The council member’s spot in the final two seemed like a forgone conclusion. She barely lost the runoff in 2009 against Mayor Kasim Reed.
Before leaving, Norwood said she was confident this time would be different.
“I know our ground game. I know we have thousands of yard signs. I know we have support in every corner of the city. I think that is a great position of strength going into a runoff,” Norwood said.
Many of the supporters at the party had stuck with Norwood over the last eight years.
They came from Buckhead, where Norwood earned most of her votes, but also from South and West Atlanta.
Regina Ector Heard lives near Lakewood and said she backs Norwood because the council member helps out in her community.
Asked if this year could be different from 2009, Heard said, “I hope so, I really do.”
Keisha Lance Bottoms
After leading at the polls all evening, Keisha Lance Bottoms took the stage just after midnight at the Hyatt Regency downtown. A DJ played Drake’s “Started from the Bottom” as she entered, flanked by family and Atlanta Mayor Kasim Reed.
Her speech to supporters early Wednesday touched on her family’s history, transportation and education.

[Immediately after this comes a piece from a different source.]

0.6667, 0.6667, 0.1607], ["Si", 0.8333, 0.0, 0.1607], ["Si", 0.6667, 0.1667, 0.1607], ["Si", 0.8333, 0.5, 0.1607], ["Si", 0.0, 0.8333, 0.1607], ["Si", 0.0, 0.3333, 0.1607], ["C", 1.0, 0.5, 0.174], ["C", 0.1667, 0.8333, 0.174], ["C", 0.0, 0.0, 0.174], ["C", 0.1667, 0.3333, 0.174], ["C", 0.3333, 0.6667, 0.174], ["C", 0.3333, 0.1667, 0.174], ["C", 0.5, 0.5, 0.174], ["C", 0.6667, 0.8333, 0.174], ["C", 0.5, 1.0, 0.174], ["C", 0.6667, 0.3333, 0.174], ["C", 0.8333, 0.6667, 0.174], ["C", 0.8333, 0.1667, 0.174], ["Si", 1.0, 0.5, 0.2143], ["Si", 0.1667, 0.8333, 0.2143], ["Si", 0.0, 0.0, 0.2143], ["Si", 0.1667, 0.3333, 0.2143], ["Si", 0.3333, 0.6667, 0.2143], ["Si", 0.3333, 0.1667, 0.2143], ["Si", 0.5, 0.5, 0.2143], ["Si", 0.6667, 0.8333, 0.2143], ["Si", 0.5, 1.0, 0.2143], ["Si", 0.6667, 0.3333, 0.2143], ["Si", 0.8333, 0.6667, 0.2143], ["Si", 0.8333, 0.1667, 0.2143], ["C", 0.1667, 0.6667, 0.2277], ["C", 0.3333, 0.0, 0.2277], ["C", 0.1667, 0.1667, 0.2277], ["C", 0.3333, 0.5, 0.2277], ["C", 0.5, 0.8333, 0.2277], ["C", 0.5, 0.3333, 0.2277], ["C", 0.6667, 0.6667, 0.2277], ["C", 0.8333, 0.0, 0.2277], ["C", 0.6667, 0.1667, 0.2277], ["C", 0.8333, 0.5, 0.2277], ["C", 0.0, 0.8333, 0.2277], ["C", 0.0, 0.3333, 0.2277], ["H", 0.1667, 0.6667, 0.2505], ["H", 0.3333, 0.0, 0.2505], ["H", 0.1667, 0.1667, 0.2505], ["H", 0.3333, 0.5, 0.2505], ["H", 0.5, 0.8333, 0.2505], ["H", 0.5, 0.3333, 0.2505], ["H", 0.6667, 0.6667, 0.2505], ["H", 0.8333, 0.0, 0.2505], ["H", 0.6667, 0.1667, 0.2505], ["H", 0.8333, 0.5, 0.2505], ["H", 0.0, 0.8333, 0.2505], ["H", 0.0, 0.3333, 0.2505], ["Er", 0.1392, 0.0154, 0.874], ["Ga", 0.3188, 0.2303, 0.8318], ["N", 0.1017, 0.5953, 0.7428], ["N", 0.5088, 0.5086, 0.6209], ["Er", 0.3907, 0.9572, 0.9288], ["Ga", 0.1064, 0.8767, 0.7657], ["O", 0.1775, 0.5048, 0.9119], ["N", 0.2981, 0.0232, 0.7759], ["O", 0.9827, 0.6424, 0.9093], ["Er", 0.1669, 0.4551, 0.6468], ["N", 0.4485, 0.6245, 0.8596], ["Ga", 0.1558, 0.0101, 0.9494], ["O", 0.0053, 0.2753, 0.669], ["N", 0.9995, 0.4901, 0.9618], ["N", 0.3137, 0.0575, 0.844], ["Ga", 0.4527, 0.5424, 0.697], ["O", 0.7597, 0.399, 0.7609], ["O", 0.3307, 0.6614, 0.9648], ["Ga", 0.1675, 0.0062, 0.6366], ["O", 0.1538, 0.2115, 0.8534], ["Er", 0.5309, 0.7692, 0.8181], ["O", 0.0911, 0.5204, 0.8597], ["O", 0.3027, 0.8003, 0.8919], ["O", 0.4663, 0.9297, 0.8076], ["O", 0.7573, 0.2497, 0.8425], ["N", 0.1929, 0.0676, 0.6742], ["O", 0.9638, 0.8095, 0.8608], ["O", 0.9263, 0.0271, 0.708], ["O", 0.0123, 0.0057, 0.6172], ["Er", 0.2295, 0.4236, 0.8742], ["O", 0.1642, 0.3191, 0.6159], ["O", 0.5005, 0.1356, 0.7331], ["O", 0.0053, 0.5073, 0.6203], ["N", 0.418, 0.8529, 0.7217], ["Er", 0.6312, 0.8811, 0.7058], ["N", 0.8395, 0.6459, 0.964], ["N", 0.1533, 0.8303, 0.6215], ["O", 0.6546, 0.3281, 0.9638], ["O", 0.5202, 0.7061, 0.6735], ["Ga", 0.5313, 0.5041, 0.8711], ["O", 0.5188, 0.1903, 0.6764], ["O", 0.7932, 0.5525, 0.8212], ["Er", 0.6153, 0.4367, 0.7933], ["O", 0.8284, 0.1685, 0.6185], ["N", 0.6801, 0.8313, 0.9654], ["Er", 0.5456, 0.1669, 0.8636], ["O", 0.5129, 0.3612, 0.844], ["Ga", 0.836, 0.8047, 0.9527], ["Ga", 0.4682, 0.7828, 0.8823], ["O", 0.5776, 0.4732, 0.686], ["Ga", 0.3014, 0.8, 0.6386], ["Er", 0.9252, 0.4636, 0.8288], ["Er", 0.9825, 0.6431, 0.6535], ["O", 0.3821, 0.3781, 0.8964], ["O", 0.946, 0.2661, 0.7366], ["Er", 0.9338, 0.0764, 0.7523], ["O", 0.1678, 0.3302, 0.9652], ["O", 0.3512, 0.3174, 0.7969], ["O", 0.6878, 0.5394, 0.8926], ["O", 0.6993, 0.0295, 0.6722], ["Ga", 0.8592, 0.706, 0.8921], ["N", 0.6682, 0.6992, 0.7222], ["O", 0.1745, 0.2006, 0.7465], ["Er", 0.1298, 0.2799, 0.7046], ["Ga", 0.2688, 0.6645, 0.7139], ["N", 0.1073, 0.7635, 0.8003], ["Ga", 0.7585, 0.6471, 0.6947], ["Ga", 0.0117, 0.6649, 0.7194], ["N", 0.6978, 0.8558, 0.6205], ["N", 0.9865, 0.9993, 0.9625], ["Ga", 0.1635, 0.6384, 0.7823], ["O", 0.9237, 0.879, 0.774], ["N", 0.3036, 0.5104, 0.7221], ["Er", 0.8843, 0.0517, 0.6498], ["Er", 0.4774, 0.3348, 0.9341], ["O", 0.5423, 0.8188, 0.9186], ["Ga", 0.51, 0.684, 0.9488], ["Er", 0.373, 0.4942, 0.7652], ["Er", 0.8663, 0.7755, 0.8171], ["O", 0.8244, 0.173, 0.9639], ["O", 0.8947, 0.7949, 0.6697], ["Er", 0.3489, 0.0014, 0.7015], ["O", 0.8387, 0.1723, 0.9017], ["N", 0.1001, 0.8645, 0.7248], ["Er", 0.4991, 0.979, 0.7612], ["O", 0.8586, 0.8548, 0.9127], ["O", 0.3319, 0.164, 0.9648], ["Ga", 0.1674, 0.4856, 0.9504], ["O", 0.6516, 0.3288, 0.62], ["O", 0.2376, 0.0373, 0.9137], ["N", 0.6151, 0.6444, 0.7903], ["N", 0.1791, 0.8463, 0.961], ["Ga", 0.5609, 0.6872, 0.6363], ["O", 0.5739, 0.9686, 0.8661], ["O", 0.4903, 0.3755, 0.75], ["Ga", 0.1313, 0.6306, 0.8916], ["Er", 0.635, 0.35, 0.7188], ["Ga", 0.0125, 0.6669, 0.9502], ["Er", 0.7856, 0.0051, 0.9326], ["Ga", 0.0305, 0.9386, 0.6961], ["O", 0.0224, 0.4372, 0.792], ["Er", 0.6431, 0.1504, 0.645], ["O", 0.3272, 0.1581, 0.617], ["O", 0.4713, 0.9741, 0.6202], ["Ga", 0.9389, 0.4107, 0.7549], ["Ga", 0.7125, 0.7626, 0.7592], ["Ga", 0.3309, 0.1978, 0.7625], ["O", 0.3338, 0.6645, 0.6186], ["Er", 0.4381, 0.3214, 0.6509], ["O", 0.7663, 0.905, 0.831], ["O", 0.6925, 0.9394, 0.756], ["N", 0.8602, 0.5409, 0.6963], ["O", 0.5599, 0.1893, 0.9099], ["Er", 0.7958, 0.3102, 0.9341], ["N", 0.4946, 0.5094, 0.9608], ["O", 0.3043, 0.3964, 0.6717], ["N", 0.1985, 0.6955, 0.6729], ["Er", 0.7974, 0.0853, 0.8577], ["O", 0.5129, 0.9989, 0.9651], ["O", 0.3381, 0.6465, 0.7887], ["Ga", 0.2925, 0.9354, 0.8123]]}, "definitions": "The barrier for holes is the channel's valence edge less the insulator's, and that for electrons is the insulator's conduction edge less the channel's. By our own rule, the glass's valence edge passes over one filled level for every 20 anions, which in oxides usually puts it 0.2 to 0.7 eV under the highest, and with nitrogen can put it further. Its conduction edge passes over up to as many empty levels that are spread over fewer than ten atoms.", "run_times": ["r²SCAN and HSE06 on the channel's crystal in our DFT code (8 atoms): 8 s on 16 vCPUs (Intel Xeon).", "melt, quench and vibrations of the glass with PET-MAD, 6 runs (115 atoms): 1,894 to 1,980 s each on 4 vCPUs (AMD EPYC).", "r²SCAN relaxation of the glass in our DFT code, 6 runs (115 atoms): 188 to 830 s each on 16 vCPUs (AMD EPYC, Intel Xeon).", "levels of the glass in our DFT code, once with HSE06 and twice with dielectric-dependent PBE0, 6 runs (115 atoms): 333 to 628 s each on 16 vCPUs (AMD EPYC, Intel Xeon).", "melt and quench of the insulator on the channel with PET-MAD, 10 runs (289 atoms): 849 to 2,243 s each on 16 vCPUs (AMD EPYC, Intel Xeon).", "r²SCAN relaxation of the stack in our DFT code, 10 runs (385 atoms): 232 to 567 s each on 16 vCPUs (AMD EPYC, Intel Xeon)."]}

“It is our responsibility — not just for those of you in this room, but for the people who don’t have bus fare to get into this room — it is our responsibility to make decisions for them, to make things possible for them,” Bottoms said.
Supporter Eric Borders said he was looking forward to a shift in the mayoral race as voters move on to deciding between just two candidates.
“I’m hopeful it’ll be more of an issues-focused campaign than a negative campaign” said Borders.
Many both in and outside of Atlanta have wondered how much the race of the candidates will play into voters’ decisions in a runoff. Asked about it last night, Bottoms said she thought qualifications would ultimately transcend that issue.
As she addressed the crowd, however, she paraphrased a line from Maya Angelou’s “Still I Rise”: “I am the hope of the slave.”
“I stand here with the blood of slaves and slave owners running through my veins,” Bottoms said. “And I look at each of you and I’m reminded what is possible in this city.”
Chinye Enurah said she thinks Atlanta is a “mature enough city” to elect a mayor regardless of their race. But she was confident Bottoms could better manage bringing together interests on either end of the economic spectrum in an Atlanta experiencing rapid growth.
“There are people that helped build this city that can’t afford to stay in their homes in this city. Gentrification is pushing them out,” said Enurah.
Earlier in the evening, Reed told reporters he thought Bottoms, behind whom he’s thrown his full weight since campaigning began, would be unbeatable in a runoff.
Norwood and Bottoms will face each other at the polls again on Dec. 5.